In May of 1947, as an Army Air Corps bombardier, his crippled, Hawaii-based B-24 bomber crashed into the Pacific. He and a fellow crewman survived in a rubber life raft, drifting westward for 47 days. Ultimately, they were captured by a Japanese patrol boat, then transferred to a prison ship to Japan, where they were POWs for the next two years.

Zamperini’s time as a POW was made even more hellish by a certain Japanese prison commander, who knew of Zamperini’s Olympic experience and immediately detected the American’s defiant attitude. “The Bird,” as he was known by the POWs, hounded him mercilessly, administering frequent beatings without reason. He singled him out for the hardest prison work details, grinding him down physically and mentally. “Zamp” became obsessed by his hatred for The Bird, vowing revenge no matter how far off in the future.

The war ended in August 1945. The POWs were repatriated, and Zamp’s homecoming with his family was all he had hoped for. Because of his Olympian fame, he got more press and adoration than the average returnee. There was enormous interest in hearing him speak. He soon met and married a 20-year-old beauty named Cynthia Applewhite. He couldn’t believe his good fortune when she accepted his proposal. Even then, he doubted his worthiness.

This was only the first of many doubts that would haunt him. The social whirl and demand for his presence started going to his head. He started drinking more of the drinks people wanted to buy him. Soon he was adding whiskey to a normal cup of coffee at breakfast. He had become more and more obsessed by his hatred for The Bird. He would plot in his stupored mind how he would return to Japan to hunt down and kill The Bird. He had nightmares about his POW days.

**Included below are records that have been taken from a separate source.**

r²SCAN gives the (11-25)[1-100] symmetrical tilt boundary in hexagonal close-packed rhenium (remark: this method missed its lab check) a grain boundary energy of 1.835 J m⁻² and an excess volume divided by interface area, δV of 0.22 Å.

r²SCAN with HSE06 band edges gives boron at the oxygen position (BO) in O<sub>2</sub>Zr (space group P4<sub>2</sub>/nmc, #137) (in the growth that favours it most, with chemical potentials relative to the elements of -1.35 eV for B and -5.34 eV for O) (remark: an unsure finite-size correction; not checked against measurements) a formation energy (charge +5, Fermi level at VBM) of -17.77 eV and an energy of defect formation with the Fermi level at the gap centre of -3.50 eV.

PBEsol (partly with r²SCAN force constants) + T-matrix and Boltzmann transport predicts that beryllium at the carbon position (BeC) in 4H-CSi (4H polytype, quasi-cubic (k) C site, charge -2, no free-carrier scattering, averaged over directions) (remark: the same calculation in r2SCAN missed its lab check on dopants that give free carriers; the defect's scattering is probably a little low; the change in the bonds probably reaches beyond the atoms calculated) has a defect concentration for a 10% reduction in lattice thermal conductivity at 300 K of 1e+19 cm⁻³ and a defect concentration for a 50% reduction in lattice thermal conductivity at 300 K of 1.7e+20 cm⁻³.

rev-vdW-DF2 gives an ordered monolayer of the amine C4H11N (R-NH2 → RNH2*, R = butyl) on pristine m-HfO<sub>2</sub>(001) (3.79 molecules per nm², 1 per cell) (remark: this kind of calculation missed its lab check) a ML thickness (top atom of uncoated substrate to top atom of film, leaving out H) of 4.0 Å.

PW6B95-D3(BJ)//ωB97X-D3(BJ) predicts that the oxidative addition reaction Pt(CH<sub>3</sub>)<sub>2</sub>(CO) + HCl → PtH(CH<sub>3</sub>)<sub>2</sub>Cl(CO) in the gas phase (remark: the same calculation in ωB97M-V missed its lab check on activation energies) has an enthalpy of activation at 298 K (singlet pathway, from separated reactants) of 0.1 kJ/mol.

r²SCAN+rVV10 predicts that a neutral Si atom on Ge's site in H-covered Ge(111) (1.25 nm² cell) (remark: this method missed its lab check) has a segregation energy from the eighth atomic layer to the top atomic layer (negative if favourable) of -0.15 eV, a segregation energy from the eighth atomic layer to the second atomic layer (negative if favourable) of -0.02 eV, a segregation energy from the eighth atomic layer to the third atomic layer (negative if favourable) of -0.01 eV and a segregation energy from the eighth atomic layer to the fourth atomic layer (negative if favourable) of 0.00 eV.

r²SCAN predicts that an O atom (bonded to 2 In, 1 Ga and 1 Zn at 1.88 to 2.23 Å) in amorphous In-Ga-Zn oxide (In:Ga:Zn = 2:2:1) (defect-free, quenched sample 5) (remark: such values missed their lab check; a learned potential made the glass) has a ¹⁷O NMR quadrupolar coupling parameter C_Q of 2.21 MHz and a quadrupole asymmetry parameter η of 0.39.

LDA + Landauer transport gives Mn at the (221)[1-10] Σ9 STGB of fcc Cu (substituting for Cu, 2.61 solute atoms per nm²) (remark: the same calculation in r2SCAN missed its lab check on pure metals' clean boundaries; the functionals differ widely on the added resistance; what a magnetic solute adds depends strongly on the functional; may not be converged) a specific resistance of the spin-up channel of 0.512 fΩ m² and a spin-down areal resistance of 0.816 fΩ m².

r²SCAN predicts that vacancy-compensated, anion-doped Pca2₁ Hf<sub>0.5</sub>Zr<sub>0.5</sub>O<sub>2</sub> with N on 9.38% of anion sites and 4.69% of O sites empty (stress-free, one quasi-random Hf16Zr16O55N6 cell, single domain, axis 1 the long one and 3 along the polarization as counted from fluorite) (remark: not checked against measurements; a more distorted form of the stress-free polar phase is lower) has an elastic stiffness constant C<sub>11</sub> of 364 GPa, an elastic stiffness constant C<sub>22</sub> of 413 GPa, an elastic stiffness constant C<sub>33</sub> of 395 GPa, an elastic stiffness constant C<sub>23</sub> of 139 GPa, an elastic stiffness constant C<sub>13</sub> of 116 GPa and an elastic stiffness constant C<sub>12</sub> of 145 GPa.

r²SCAN gives PtSnSr (space group Pnma, #62) (r2SCAN structure, axes b < a < c) a G/A (ballistic) across (001) of 0.316 ×10¹⁵ S/m², a G/A (ballistic) across (100) of 0.256 ×10¹⁵ S/m², a G/A (ballistic) across (010) of 0.349 ×10¹⁵ S/m², a G/A (ballistic) across (110) of 0.328 ×10¹⁵ S/m², a G/A (ballistic) across (101) of 0.302 ×10¹⁵ S/m² and a G/A (ballistic) across (011) of 0.355 ×10¹⁵ S/m².

r²SCAN gives a Ga atom (neighbours O at 1.85, 1.86, 1.88 and 1.90 Å; nearest metal Ga at 2.77 Å; 3.15 Å from the defect) at an O vacancy (charge +2; the missing O was bonded to 3 Ga; nearest metals Ga at 2.1 Å, Ga at 2.6 Å, Ga at 2.7 Å, Ga at 3.1 Å and Ga at 3.4 Å) in amorphous InGaO_x (In/Ga = 1/5) (remark: such values missed their lab check; a learned potential made the glass; includes a lasting rearrangement of the glass; the sign means little, as η is near 1) a ⁷¹Ga QCC (C_Q) of 10.5 MHz and a quadrupole asymmetry parameter η of 0.88.

LAK on r²SCAN geometries gives an O atom (bonded to 1 In and 3 Ga; 3.56 Å from the defect) at interstitial H (charge -1; as a hydroxyl; nearest metals Zn at 2.4 Å, In at 2.5 Å, In at 2.5 Å, In at 2.6 Å and Ga at 2.9 Å) in low-density a-InGaZnO<sub>4</sub> model with ρ = 5.53 g·cm⁻³ (remark: such values missed their lab check; a learned potential made the glass; it may ionize in a larger cell; metals trap two of the electrons, and in HSE06 such forms are almost never as stable as charge +1) a ¹⁷O NMR quadrupolar coupling parameter C_Q of 3.67 MHz.

vdW-DF2 gives CH<sub>3</sub>F on an initially clean (110) surface of NiAl (coverage 1.08 per nm², intact) (remark: the same calculation in r2SCAN+rVV10 missed its lab check) an E<sub>ads</sub> (negative for stable adsorption) of -0.23 eV.

ωB97X-D3(BJ) gives gaseous InMe(NMe2)⁺ (singlet, cation of: (dimethylamido)(methyl)indium) a Hirshfeld charge on In of 0.92 e, a methyl ligand charge (Hirshfeld) of 0.06 e and a NMe₂ fragment Hirshfeld charge of 0.03 e.

DLPNO-CCSD(T)/CBS//B3LYP-D4 plus ωB97M-V/SMD solvation predicts that the aqueous reaction with reactants HCl and SiH<sub>2</sub>(GeH<sub>3</sub>)<sub>2</sub> and products SiH<sub>2</sub>Cl(GeH<sub>3</sub>) and GeH<sub>4</sub> (undissociated molecules at 1 mol/L in pure water, no explicit solvent) (remark: checked against only a few measurements) has a Gibbs free energy of reaction at 25 °C of -66.2 kJ/mol.

ωB97M-V//ωB97X-D3(BJ) predicts that the gas-phase dissociative electron attachment e⁻ + SiCl3(StBu) → SiCl2(StBu) + Cl⁻ (remark: not checked against measurements) has a 0 K thermochemical threshold energy of 1.10 eV.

He began to mistreat Cynthia, who was now pregnant. She attended a revival session, held in a tent near their Hollywood apartment. She urged Louie to come and listen to the words of a young preacher named Billy Graham. He did, but when Graham announced the alter call, Louie “took Cynthia by the arm and bulled their way from the tent.” When she threatened divorce, he gave in once more. The next night, when Graham invited the alter call, Louie stood up in that back row of the tent ready for another fast exit. But suddenly he had a flashback: He was lying on the bottom of a rubber raft, and he recalled a promise he had forgotten until that very moment: “God, if you will save me, I will serve you for the rest of my life.” This was the last flashback he would ever have.

The next morning he lay still next to Cynthia. As Hillenbrand wrote: “What was resonating with him now was not all that he had suffered, but the divine love he believed had intervened to save him. He was not the worthless, broken, forsaken man Bird had striven to make of him. In a single silent moment, his rage, his fear, his humiliation and helplessness had fallen away. That morning he believed he was a new creation. Softly, he wept.”

The shame is that the movie ended right after his release from the Japanese prison and portrayed none of his struggle to forgive and move on — a struggle in many ways more difficult than the years as a POW. Ultimately, the message of Unbroken is about the redeeming qualities of forgiveness. All of this was only summarized in three brief paragraphs of script at the end of the film — a real disappointment for those who had read the book.